The possibility is absorbing Western firms. The Middle East, floating on a magic carpet of vast oil and gas reserves, was supposed to be the oasis in the global financial chaos. The hopes of the financial system, most obviously the banks, have been pinned on securing cash injections from the Middle East, while hundreds of thousands of City workers are looking to the region for new jobs. If Dubai can't pay its debts, much of which is owed to international banks, the emirate could turn from potential saviour to yet another big problem.
Last week, at Dubai International Financial Centre (DIFC) Week, a series of international business conferences, Dubai's authorities scrambled to address the mounting speculation by unveiling for the first time details about its financial position.

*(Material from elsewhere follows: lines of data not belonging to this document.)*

Relaxed structures from a DFT study of the Al vacancy on Al/Sc-terminated C15 Al2Sc(110)

They can include metastable forms and reference structures, such as a clean host or a free molecule. Learned potentials proposed many of the starting structures, and made any amorphous part.

A slab (Al63Sc32), relaxed in r2SCAN with the first 32 atoms held:
95
Lattice="10.6872 -7.557 0 10.6872 7.557 0 0 0 24" pbc="T T F"
Al 5.344 -2.834 6.5
Al 10.687 -2.834 6.5
Al 16.031 -2.834 6.5
Al 2.672 0.945 6.5
Al 8.015 0.945 6.5
Al 13.359 0.945 6.5
Al 18.703 0.945 6.5
Al 10.687 4.723 6.5
Sc 10.687 -5.668 7.836
Sc 8.015 -3.779 7.836
Sc 13.359 -3.779 7.836
Al 1.336 -0.945 7.836
Al 4.008 -0.945 7.836
Al 6.679 -0.945 7.836
Al 9.351 -0.945 7.836
Al 12.023 -0.945 7.836
Al 14.695 -0.945 7.836
Al 17.367 -0.945 7.836
Sc 5.344 1.889 7.836
Sc 10.687 1.889 7.836
Sc 16.031 1.889 7.836
Sc 8.015 3.779 7.836
Sc 13.359 3.779 7.836
Al 9.351 6.612 7.836
Al 5.344 -2.834 9.172
Al 10.687 -2.834 9.172
Al 16.031 -2.834 9.172
Al 2.672 0.945 9.172
Al 8.015 0.945 9.172
Al 13.359 0.945 9.172
Al 18.703 0.945 9.172
Al 10.687 4.723 9.172
Al 9.35 -4.728 10.532
Al 12.024 -4.724 10.521
Sc 13.354 -1.901 10.52
Sc 10.68 0.013 10.521
Sc 16.041 0.026 10.509
Al 4.01 2.827 10.518
Al 6.683 2.821 10.531
Al 9.355 2.828 10.525
Al 12.02 2.843 10.511
Al 14.693 2.845 10.514
Al 17.362 2.832 10.52
Sc 8.017 5.649 10.543
Sc 13.357 5.664 10.549
Sc 10.681 -7.546 10.554
Sc 8.019 -1.907 10.557
Sc 5.35 0.014 10.557
Al 16.038 -2.839 11.839
Al 13.352 0.973 11.831
Al 10.699 -2.869 11.892
Al 5.334 -2.829 11.867
Al 2.663 0.947 11.855
Al 8.035 0.93 11.883
Al 18.695 0.941 11.872
Al 10.692 4.724 11.864
Sc 7.965 -3.809 13.146
Sc 13.38 -3.739 13.141
Al 12.007 -0.92 13.1
Al 14.716 -0.903 13.069
Sc 10.674 -5.661 13.211
Al 6.687 -0.95 13.211
Al 9.373 -0.989 13.232
Al 17.353 -0.968 13.2
Al 1.328 -0.926 13.21
Al 4.002 -0.93 13.213
Al 20.027 -0.949 13.2
Sc 5.318 1.917 13.226
Sc 10.711 1.876 13.182
Sc 16 1.88 13.173
Sc 8.056 3.746 13.161
Sc 13.352 3.804 13.152
Al 16.021 -2.839 14.587
Al 13.356 0.967 14.566
Al 10.829 -2.877 14.741
Al 5.345 -2.785 14.695
Al 8.048 0.848 14.715
Al 18.653 0.838 14.71
Al 2.66 0.938 14.68
Al 10.677 4.768 14.691
Al 13.378 -1.73 15.352
Sc 10.656 -7.522 15.679
Sc 8.079 -2.033 15.67
Sc 10.783 0.019 15.683
Sc 15.924 0.009 15.673
Sc 5.348 0.066 15.686
Sc 7.963 5.542 15.663
Sc 13.356 5.599 15.664
Al 9.359 -4.749 15.83
Al 6.609 2.808 15.895
Al 9.332 2.812 15.858
Al 12.022 2.823 15.88
Al 14.685 2.822 15.874
Al 17.363 2.812 15.864
Sc 14.357 -4.463 16.123

A slab (Al63Sc32), relaxed in r2SCAN with the first 32 atoms held:
95
Lattice="10.6872 -7.557 0 10.6872 7.557 0 0 0 24" pbc="T T F"
Al 5.344 -2.834 6.5
Al 10.687 -2.834 6.5
Al 16.031 -2.834 6.5
Al 2.672 0.945 6.5
Al 8.015 0.945 6.5
Al 13.359 0.945 6.5
Al 18.703 0.945 6.5
Al 10.687 4.723 6.5
Sc 10.687 -5.668 7.836
Sc 8.015 -3.779 7.836
Sc 13.359 -3.779 7.836
Al 1.336 -0.945 7.836
Al 4.008 -0.945 7.836
Al 6.679 -0.945 7.836
Al 9.351 -0.945 7.836
Al 12.023 -0.945 7.836
Al 14.695 -0.945 7.836
Al 17.367 -0.945 7.836
Sc 5.344 1.889 7.836
Sc 10.687 1.889 7.836
Sc 16.031 1.889 7.836
Sc 8.015 3.779 7.836
Sc 13.359 3.779 7.836
Al 9.351 6.612 7.836
Al 5.344 -2.834 9.172
Al 10.687 -2.834 9.172
Al 16.031 -2.834 9.172
Al 2.672 0.945 9.172
Al 8.015 0.945 9.172
Al 13.359 0.945 9.172
Al 18.703 0.945 9.172
Al 10.687 4.723 9.172
Sc 10.686 -7.544 10.543
Al 9.345 -4.724 10.52
Al 12.021 -4.726 10.522
Sc 8.011 -1.9 10.534
Sc 13.366 -1.904 10.546
Sc 5.337 0.015 10.546
Sc 10.692 0.011 10.533
Sc 16.027 0.01 10.546
Al 4.008 2.834 10.523
Al 6.682 2.837 10.522
Al 9.358 2.835 10.52
Al 12.029 2.836 10.523
Al 14.695 2.834 10.516
Al 17.361 2.831 10.523
Sc 8.016 5.655 10.543
Sc 13.364 5.658 10.546
Al 16.02 -2.854 11.878
Al 5.335 -2.832 11.859
Al 10.687 -2.836 11.854
Al 8.016 0.947 11.853
Al 13.369 0.943 11.859
Al 18.684 0.934 11.864
Al 2.683 0.965 11.876
Al 10.706 4.734 11.864
Sc 10.653 -5.665 13.146
Sc 8.05 3.775 13.146
Sc 7.995 -3.784 13.151
Sc 13.331 -3.783 13.192
Al 14.689 -0.958 13.191
Al 17.356 -0.979 13.214
Al 1.347 -0.91 13.213
Al 4.015 -0.93 13.19
Al 6.682 -0.942 13.179
Al 9.352 -0.944 13.171
Al 12.021 -0.947 13.178
Sc 5.374 1.894 13.191
Sc 10.709 1.895 13.151
Sc 16.023 1.891 13.174
Sc 13.367 3.777 13.173
Al 9.352 6.612 13.19
Al 5.348 -2.776 14.676
Al 10.666 -2.763 14.66
Al 15.973 -2.845 14.725
Al 8.037 0.876 14.658
Al 13.355 0.888 14.676
Al 18.692 0.866 14.687
Al 2.73 0.955 14.721
Al 10.698 4.802 14.687
Sc 10.708 -7.443 15.665
Sc 8.024 -1.979 15.651
Sc 13.319 -1.93 15.67
Sc 5.385 0.041 15.671
Sc 10.679 0.091 15.65
Sc 16.023 0.06 15.661
Sc 7.995 5.554 15.665
Sc 13.368 5.607 15.66
Al 9.354 -4.728 15.832
Al 12.019 -4.704 15.817
Al 6.685 2.814 15.822
Al 9.351 2.838 15.832
Al 12.021 2.842 15.856
Al 14.696 2.834 15.866
Al 17.371 2.826 15.856

A slab (Al63Sc32), relaxed in r2SCAN with the first 32 atoms held:
95
Lattice="10.6872 -7.557 0 10.6872 7.557 0 0 0 24" pbc="T T F"
Al 5.344 -2.834 6.5
Al 10.687 -2.834 6.5
Al 16.031 -2.834 6.5
Al 2.672 0.945 6.5
Al 8.015 0.945 6.5
Al 13.359 0.945 6.5
Al 18.703 0.945 6.5
Al 10.687 4.723 6.5
Sc 10.687 -5.668 7.836
Sc 8.015 -3.779 7.836
Sc 13.359 -3.779 7.836
Al 1.336 -0.945 7.836
Al 4.008 -0.945 7.836
Al 6.679 -0.945 7.836
Al 9.351 -0.945 7.836
Al 12.023 -0.945 7.836
Al 14.695 -0.945 7.836
Al 17.367 -0.945 7.836
Sc 5.344 1.889 7.836
Sc 10.687 1.889 7.836
Sc 16.031 1.889 7.836
Sc 8.015 3.779 7.836
Sc 13.359 3.779 7.836
Al 9.351 6.612 7.836
Al 5.344 -2.834 9.172
Al 10.687 -2.834 9.172
Al 16.031 -2.834 9.172
Al 2.672 0.945 9.172
Al 8.015 0.945 9.172
Al 13.359 0.945 9.172
Al 18.703 0.945 9.172
Al 10.687 4.723 9.172
Al 9.348 -4.728 10.521
Al 12.027 -4.721 10.535
Al 14.692 -4.721 10.538
Sc 8.007 -1.904 10.533
Sc 10.681 0.011 10.515
Sc 16.043 0.016 10.519
Al 6.678 2.829 10.53
Al 9.355 2.834 10.52
Al 12.026 2.841 10.511
Al 14.694 2.84 10.509
Al 17.361 2.828 10.515
Sc 8.025 5.649 10.541
Sc 13.361 5.66 10.545
Sc 10.689 -7.543 10.553
Sc 13.363 -1.911 10.582
Sc 5.341 0.023 10.555
Al 13.365 0.947 11.82
Al 10.694 -2.851 11.865
Al 5.335 -2.834 11.858
Al 16.029 -2.849 11.867
Al 8.019 0.946 11.859
Al 18.691 0.935 11.866
Al 2.67 0.965 11.884
Al 10.701 4.727 11.864
Sc 7.973 -3.804 13.139
Al 14.703 -0.929 13.149
Sc 10.719 1.869 13.149
Sc 10.653 -5.667 13.165
Al 6.688 -0.955 13.18
Al 9.36 -0.958 13.166
Al 17.363 -0.984 13.202
Al 1.346 -0.923 13.222
Al 4.008 -0.939 13.201
Al 12.021 -0.932 13.151
Sc 5.323 1.905 13.234
Sc 16.013 1.867 13.169
Sc 8.052 3.747 13.167
Sc 13.362 3.797 13.151
Al 9.35 6.599 13.196
Sc 13.341 -3.714 13.35
Al 13.362 0.996 14.509
Al 16.073 -2.858 14.63
Al 10.641 -2.825 14.613
Al 5.348 -2.802 14.671
Al 18.658 0.841 14.695
Al 2.722 0.945 14.729
Al 8.085 0.855 14.655
Al 10.701 4.776 14.693
Sc 8.037 -2.003 15.641
Sc 10.751 0.02 15.632
Sc 15.964 0.003 15.646
Sc 10.667 -7.489 15.679
Sc 5.423 0.024 15.675
Sc 7.998 5.546 15.679
Sc 13.374 5.59 15.671
Al 9.291 -4.73 15.83
Al 9.396 2.791 15.829
Al 11.896 -4.771 15.881
Al 6.747 2.768 15.918
Al 12.042 2.8 15.872
Al 14.684 2.8 15.874
Al 17.335 2.792 15.866
Sc 14.669 -4.61 16.333

A slab (Al63Sc32), relaxed in r2SCAN with the first 32 atoms held:
95
Lattice="10.6872 -7.557 0 10.6872 7.557 0 0 0 24" pbc="T T F"
Al 5.344 -2.834 6.5
Al 10.687 -2.834 6.5
Al 16.031 -2.834 6.5
Al 2.672 0.945 6.5
Al 8.015 0.945 6.5
Al 13.359 0.945 6.5
Al 18.703 0.945 6.5
Al 10.687 4.723 6.5
Sc 10.687 -5.668 7.836
Sc 8.015 -3.779 7.836
Sc 13.359 -3.779 7.836
Al 1.336 -0.945 7.836
Al 4.008 -0.945 7.836
Al 6.679 -0.945 7.836
Al 9.351 -0.945 7.836
Al 12.023 -0.945 7.836
Al 14.695 -0.945 7.836
Al 17.367 -0.945 7.836
Sc 5.344 1.889 7.836
Sc 10.687 1.889 7.836
Sc 16.031 1.889 7.836
Sc 8.015 3.779 7.836
Sc 13.359 3.779 7.836
Al 9.351 6.612 7.836
Al 5.344 -2.834 9.172
Al 10.687 -2.834 9.172
Al 16.031 -2.834 9.172
Al 2.672 0.945 9.172
Al 8.015 0.945 9.172
Al 13.359 0.945 9.172
Al 18.703 0.945 9.172
Al 10.687 4.723 9.172
Al 6.684 -4.716 10.518
Al 9.355 -4.724 10.524
Al 12.018 -4.728 10.528
Sc 8.018 -1.901 10.542
Sc 13.362 -1.904 10.548
Sc 5.349 0.018 10.549
Sc 10.685 0.016 10.533
Sc 16.032 0.016 10.535
Al 4.004 2.832 10.53
Al 6.673 2.834 10.519
Al 9.346 2.826 10.508
Al 12.026 2.828 10.51
Al 14.7 2.837 10.514
Sc 8.002 5.647 10.522
Sc 13.374 5.635 10.505
Sc 10.685 -7.546 10.556
Al 13.367 0.946 11.847
Al 10.687 4.709 11.829
Al 5.33 -2.817 11.867
Al 10.686 -2.83 11.864
Al 16.034 -2.841 11.872
Al 2.658 0.981 11.943
Al 8.002 0.96 11.863
Al 18.711 0.952 11.857
Sc 10.685 1.881 13.133
Sc 16.033 1.902 13.141
Al 12.049 6.532 13.123
Sc 10.631 -5.664 13.236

Mohammed Ali Alabbar, a member of Dubai's executive council and chairman of Emaar Properties, which owns the Burj Dubai among other landmarks, said the emirate's borrowings amounted to $80bn against assets of about $350bn. He insisted: "The government can and will meet all its obligations."
While admitting for the first time that the Gulf was not immune to the global downturn, Dubai and its oil-rich neighbour Abu Dhabi unveiled a series of initiatives designed to tackle the dangers head-on.
Mr Alabbar announced that a special council had been established to look at each sector of the economy, in particular the crucial property market. The Advisory Council has been tasked with reporting in detail the state of the economy to the Ruler Sheikh Mohammed Bin Rashid Al Maktoum. The council members, who include Dubai's top representatives in "government finance, real estate, banking and equity markets", will also have to make proposals and recommonations managing "the current and future supply of new projects onto the market".